Reproduce word for word the lines between those holding "- trigonal Zr$_2$S$_2$SeTe" and "- CoAgTe4 (space", inclusive, and nothing else from the data below.

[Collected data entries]
········
We ran LDA on Sn3S4Se2 in P-3m1 (-0.75% biaxial strain in the (0001) plane) and found that its hole mass (harmonic mean over directions) is 0.565 m_e.

We ran PBE on Hg$_{2}$TeS in R$\bar{3}$m and found that its density of states at the Fermi level is 0.549 states/eV per atom.

We ran BLYP on CdHg$_{3}$Zn$_{2}$O$_{6}$ in P3m1 and found that its volume is 16.8 Å³/atom.

We ran PBE on Cs$_{2}$TaPAs in Immm (remark: doubtful) and found that its density of states within about 0.2 eV of the Fermi level is 1.144 states/eV per atom.

We ran HSEsol on In4PAs3 in Amm2 and found that its calculated smallest direct gap is 0.288 eV.

We ran rev-vdW-DF2 on SnSSe in P3m1 (P3m1 order with 20% unlike pairs) and found that its volume is 24.6 Å³/atom.

We ran PBEsol on TiRh$_{3}$Al$_{6}$ in Amm2 (at 5 GPa) and found that its calculated band gap is 0.00 eV.

We ran PET-OMat-S+D3(BJ) (machine-learned potential) on Zn$_{7}$S$_{4}$Se$_{3}$ in R3m (R3m order with 14% unlike pairs) and found that its energy relative to the R3m order with 29% unlike pairs is -0.308 meV/atom.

DFT results

Within SevenNet-0+D3(BJ) (machine-learned potential), ZrTi₃S₄O₄ in Cm, no. 8 (remark: doubtful: the cell and its end members may not have kept one structure) is found to have an energy of mixing ΔE_mix (reference states: ZrTi₃O₈ and ZrTi₃S₈, both in space group Cm) of 89.06 meV per atom.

First-principles data

When Heusler Ni2MnGe [Fm-3m] is calculated with PET-OMat-S (machine-learned potential), the energy of formation is -0.24 eV per atom.

When ordered Hf0.25Zr0.75S2 [Cmmm] is calculated with PBEsol, the energy of formation is -1.34 eV per atom.

We ran PBEsol on K2AuF4 [C2/m] (started as P2/c) and found that its energy of formation is -1.88 eV per atom.

When Pr2CuO4 [I4/mmm] is calculated with PBEsol, the energy of formation is -2.76 eV per atom.

We ran PBEsol on ilmenite NiTiO3 (remark: doubtful: it includes the strain energy of another functional's geometry) and found that its energy of formation is -2.10 eV per atom. In the lab, it shows a formation enthalpy of -1201 kJ/mol (298 K).

When PrCo6Cu3Cd2 [P63/mmc] is calculated with PBE, the energy of formation is 0.07 eV per atom.

We ran r2SCAN+rVV10 on Pb3Zr2O7 [I4/mmm] and found that its energy of formation is -2.43 eV per atom.

When NbSnTe4 [P-3m1] is calculated with PBEsol (remark: doubtful: it includes the strain energy of another functional's geometry), the energy of formation is -0.18 eV per atom.

We ran PBE on PbCaZr2O6 [Cmmm] and found that its energy of formation is -2.83 eV per atom.

We ran PW91 on ordered Ge0.75Sn0.25 [P-3m1] (remark: doubtful: it includes the strain energy of another functional's geometry) and found that its energy of formation is 0.05 eV per atom.

When ScSi2TaO8 [I-4m2] is calculated with SevenNet-l3i5 (machine-learned potential), the energy of formation is -2.94 eV per atom.

When MnNbO4 [P2/c] is calculated with r2SCAN (remark: not the ground state), the energy of formation is -2.55 eV per atom.

We ran r2SCAN on Hf2Si3C5 [R3m] (remark: doubtful: it includes the strain energy of another functional's geometry) and found that its energy of formation is 0.36 eV per atom.

When InSr2VO6 [P4/mmm] is calculated with PBE, the energy of formation is -2.33 eV per atom.

We ran PBE on BaSr2Zr3O9 [Cmmm] and found that its energy of formation is -3.28 eV per atom.

We ran MACE-MPA-0 (machine-learned potential) on Ba3Sr2Bi3 [P-4m2] and found that its energy of formation is -0.68 eV per atom.

We ran PBE on ordered CuSe0.5Te0.5 [P-6m2] and found that its energy of formation is -0.01 eV per atom.

When NiVBiO6 [Cc] is calculated with RPBE (remark: doubtful: it includes the strain energy of another functional's geometry), the energy of formation is -1.15 eV per atom.

When ordered Zr0.5Hf0.5O2 [P-4m2] is calculated with SevenNet-l3i5 (machine-learned potential), the energy of formation is -3.40 eV per atom.

When KNbCl6 [I-4m2] is calculated with optB88-vdW, the energy of formation is -1.75 eV per atom.

When MgAl2HfO6 [R32] is calculated with PBEsol, the energy of formation is -3.01 eV per atom.

When Cd5HgTe6 [P3m1] is calculated with r2SCAN (remark: doubtful: it includes the strain energy of another functional's geometry), the energy of formation is -0.49 eV per atom.

When LiAg2Sn [P4_2/mmc] is calculated with PBEsol, the energy of formation is -0.16 eV per atom.

When Cu2Co3Ni3 [R-3m] is calculated with PBE, the energy of formation is 0.16 eV per atom.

Computed values

Task: estimate the r2SCAN, for the best-conducting or the mean polarisation result for Mg3GaN (Pm-3m) (remark: above a zero of ε1 at 2.77 eV that is too damped to count).
Answer: energy of the first plasmon for the polarisation of highest conductivity or averaged over polarisations 12.17 eV

Q: What does TASK give for Lu₂CaO₄ (Pnma)?
A: The calculated direct–fundamental bandgap difference (TASK) is 0.00 eV.

Q: What does r²SCAN give for the (100) surface of GdBiCr2O6 (Pmc21)?
A: The ionization potential is 4.29 eV.

Q: What does r²SCAN give for Al₉Ga₂CoSc₃ (P4/mmm)?
A: The bulk modulus B0 is 99 GPa.

Q: What does r²SCAN give for a (101)-oriented Al₂GaP₃ surface (Cc)?
A: The surface formation energy is 1.00 J m-2.

Q: What does HSE06 give for Be5Al6O14 (P1)?
A: The calculated Eg^dir is 7.60 eV.

Task: estimate the GGA-PBEsol result for Cu3Zn2Ga (P4/mmm).
Answer: ρ_calc 8.63 g/cm³, energy relative to competing phases 40 meV atom⁻¹ and Fermi-level density of states 0.23 per eV per atom

Q: What does r²SCAN give for Cu₂MgSc (Fm-3m)?
A: The ρ_calc is 5.11 g/cm³, the energy relative to competing phases is 7 meV atom⁻¹, the E_coh is 3.58 eV/atom and the Fermi-level density of states is 0.59 per eV per atom.

Task: estimate the AMSET (r2SCAN's bands fitted to HSE06's, with spin-orbit coupling) result for GaAsO₄ (I4₁md) (temperature: 300, bands: hse06, carriers: electrons, doping: 19).
Answer: S (AMSET, ne = 10¹⁹ cm⁻³, T = 300 K) -114 uV/K, n-type PF_max at 300 K calculated with AMSET 3.9 μW/(cm K²), AMSET power factor at 300 K and optimal electron doping along the most favourable axis 4.4 μW/(cm K²), ratio of the maximum n-type power factor along the best axis to the worst-axis power factor at the same carrier concentration (AMSET, 300 K) 1.2 and peak n-type ZT at 300 K with an assumed lattice thermal conductivity 0.11

Q: What does a learned potential, on a structure that the potential relaxed and DFT didn't give for Au₂YbNa₂ (P4₂/mnm)?
A: The volume of the MLFF-optimized structure without DFT optimization is 24.13 Å³ per atom, the MLFF formation energy E_form of the MLFF-optimised structure without DFT re-optimisation is -0.336 eV/atom and the energy relative to competing phases from a machine-learning potential, on a geometry optimized with the potential but not with DFT is 89 meV atom⁻¹.

Q: What does r²SCAN give for DyErNi3P3O (P4/nmm)?
A: The enthalpy of formation is -1.57 eV/atom.

Q: What does r2SCAN+rVV10 give for CsInAs4 (C2)?
A: The total magnetic moment per atom is 0.00 μ_B/atom.

Task: estimate the r²SCAN result for CoNi4Zn2Si8 (I-4m2).
Answer: total magnetic moment per atom 0.00 μ_B/atom

Q: What does HSE06 give for ZnMgO₂ (P-6m2)?
A: The calculated Eg^dir is 3.82 eV.
Measurements on ZnMgO2 (alloy, P63mc) find a band gap of 4.5 eV (film).

Task: estimate the Boltzmann equation in the hybrid HSE06 result for monoclinic FePO₄.
Answer: κC/(κP + κC) at 300 K (phonon BTE, HSE06) 22.52 % and mean frequency-normalised phonon linewidth at 300 K from HSE06 Boltzmann transport 4.13 %

Q: What does Meep, on r2SCAN give for Li5Ag4Sb3 (P31m) (gap: HSE06, wavelength: 365, period: 100, width: 30, height: 150)?
A: The extinction ratio of the wire grid at 365 nm is 40.1 dB and the TM transmittance of the wire-grid polarizer at 365 nm is 64 %.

First-principles data

- orthorhombic LuAlO$_3$ (LuAP) (space group Imma): PET-OMAD-S (machine-learned potential) (remark: without LO-TO splitting) top optical phonon 728 cm-1
- trigonal Zr$_2$S$_2$SeTe (space group P3m1): rVV10 (remark: without LO-TO splitting) top optical phonon 304 cm-1
- Mg6ZrO8 (space group Fm-3m): vdW-DF2 (remark: without LO-TO splitting) top optical phonon 657 cm-1
- CoAgTe4 (space group P2/m): LDA (remark: without LO-TO splitting) top optical phonon 244 cm-1
- rock-salt strontium oxide (space group Fm$\bar{3}$m), -0.8% biaxial strain in the (001) plane: r2SCAN (remark: without LO-TO splitting) top optical phonon 231 cm-1; vs experiment: unstrained SrO (Fm-3m): highest zone-centre phonon = 224.2 cm⁻¹ (TO mode)
- monoclinic Be$_2$Zn$_2$TeSe$_3$ (space group Pm), +1% biaxial strain in the (100) plane: r2SCAN (remark: without LO-TO splitting) top optical phonon 486 cm-1
- tetragonal Lu$_2$N (space group I4$_1$/amd): PET-OMat-S (machine-learned potential) (remark: without LO-TO splitting) top optical phonon 340 cm-1
- monoclinic ordered PtS$_{0.5}$Se$_{1.5}$ (space group Cm), at 2 GPa: rVV10 (remark: without LO-TO splitting) top optical phonon 288 cm-1
- hexagonal Ba$_2$Ga$_3$Si (space group P6/mmm): r2SCAN (remark: without LO-TO splitting) top optical phonon 312 cm-1
- trigonal FeCo$_4$Pd (space group P3m1), on the lattice of FeCo4Ni: PBEsol (remark: without LO-TO splitting) top optical phonon 325 cm-1
- cubic NaCaCdAs (space group F$\bar{4}$3m): PET-OMAD-S (machine-learned potential) (remark: without LO-TO splitting) top optical phonon 181 cm-1
- cubic PbSe$_2$ (lead diselenide) (space group Pa$\bar{3}$): MACE-MPA-0 (machine-learned potential) (remark: without LO-TO splitting) top optical phonon 222 cm-1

Calculations on Ba2Zn15Al2 (space group R-3m) with r2SCAN yield a reflectance at 450 nm of 74 %, a reflectance at 550 nm of 74 %, a reflectance at 633 nm of 73 % and a reflectance at 650 nm of 72 %.

With r2SCAN, we obtain for CuZn13 (space group C2/m) a reflectance at 450 nm of 81 %, a reflectance at 550 nm of 80 %, a reflectance at 633 nm of 80 % and a reflectance at 650 nm of 80 %.

With r2SCAN, we obtain for CaMg2Ag2Sn2 (space group R-3m) a reflectance at 450 nm of 53 %, a reflectance at 550 nm of 47 %, a reflectance at 633 nm of 51 % and a reflectance at 650 nm of 50 %.

Calculations on Nb2Au (space group P4/nmm) with r2SCAN yield a reflectance at 450 nm of 56 %, a reflectance at 550 nm of 56 %, a reflectance at 633 nm of 60 % and a reflectance at 650 nm of 61 %.

Calculations on Ca2RuGaN (space group P4/mmm) with r2SCAN yield a reflectance at 450 nm of 67 %, a reflectance at 550 nm of 68 %, a reflectance at 633 nm of 65 % and a reflectance at 650 nm of 65 %.

With r2SCAN, we obtain for Ca4CuIn12 (space group Im-3m) a reflectance at 450 nm of 75 %, a reflectance at 550 nm of 80 %, a reflectance at 633 nm of 80 % and a reflectance at 650 nm of 80 %.

With r2SCAN, we obtain for Y4Mg3Al (space group R-3m) a reflectance at 450 nm of 55 %, a reflectance at 550 nm of 53 %, a reflectance at 633 nm of 52 % and a reflectance at 650 nm of 52 %.

With r2SCAN, we obtain for Ti6CN5 (space group C2/m) a reflectance at 450 nm of 23 %, a reflectance at 550 nm of 37 %, a reflectance at 633 nm of 74 % and a reflectance at 650 nm of 77 %.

Calculated properties

rVV10 gives C<sub>9</sub>H<sub>7</sub>As<sub>3</sub> [P-1] a cell volume per atom of 14 A^3/atom.

r²SCAN gives K<sub>4</sub>Cd<sub>4</sub>As<sub>2</sub>BiSb [I4mm] (-3.6% biaxial (110) strain at constant perpendicular cell length) a strain-induced change in total energy of 18.18 meV atom⁻¹ and an average in-plane stress (tensile positive) of -2.967 GPa.

PET-OMat-S+D3(BJ) (machine-learned potential) gives ordered Li<sub>3</sub>As<sub>0.5</sub>Sb<sub>0.5</sub> [P-6m2] an elastic stiffness constant C<sub>44</sub> of 21.21 GPa, a Poisson's ratio ν<sub>H</sub> in the Hill approximation of 0.153, a polycrystalline longitudinal sound velocity of 5.114 km s⁻¹, a shear sound speed (polycrystalline) of 3.272 km s⁻¹ and a Debye temperature (elastic) of 420.4 K.

PBEsol predicts that Sr6SnSiO2 [P4/mmm] (on the lattice of Ca6SnSiO2) has a bulk modulus B<sub>0</sub> of 113 GPa.

PBEsol predicts that InGa<sub>5</sub>AsBi<sub>5</sub> [P3m1] has an electronic DOS in a window of about ±0.4 eV centered on the Fermi energy of 0.109 states/eV per atom.

CHGNet 0.3.0+D3(BJ) (machine-learned potential) gives CSe2 [P42/mnm] (at 1 GPa) (remark: doubtful: it relaxed to a cell whose proportions differ from the given one's by over 8%) a cell volume per atom of 28 A^3/atom.

HSE06+D3 predicts that C2H8MgN2O4S2 [P21/c] (at 4 GPa) has a calculated E<sub>g</sub> of 5.3 eV.

PBEsol gives BeAg2GeTe3S [P1] a calculated E<sub>g</sub> of 0.4 eV.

DFT results

| formula | space group | case | method | result |
|---|---|---|---|---|
| NbCuIn2 | #123 | substitutional Mo on the Nb site, sublattice concentration 1/8 | optPBE-vdW | electronic DOS in a window of about ±0.4 eV centered on the Fermi energy 0.435 states/eV per atom |
| KGa3 | #22 | - | PBEsol | theoretical widest band gap in the vicinity of the Fermi level 0.249 eV; theoretical electronic gap between occupied and empty levels 0.249 eV |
········
#### Output:
- trigonal Zr$_2$S$_2$SeTe (space group P3m1): rVV10 (remark: without LO-TO splitting) top optical phonon 304 cm-1
- Mg6ZrO8 (space group Fm-3m): vdW-DF2 (remark: without LO-TO splitting) top optical phonon 657 cm-1
- CoAgTe4 (space group P2/m): LDA (remark: without LO-TO splitting) top optical phonon 244 cm-1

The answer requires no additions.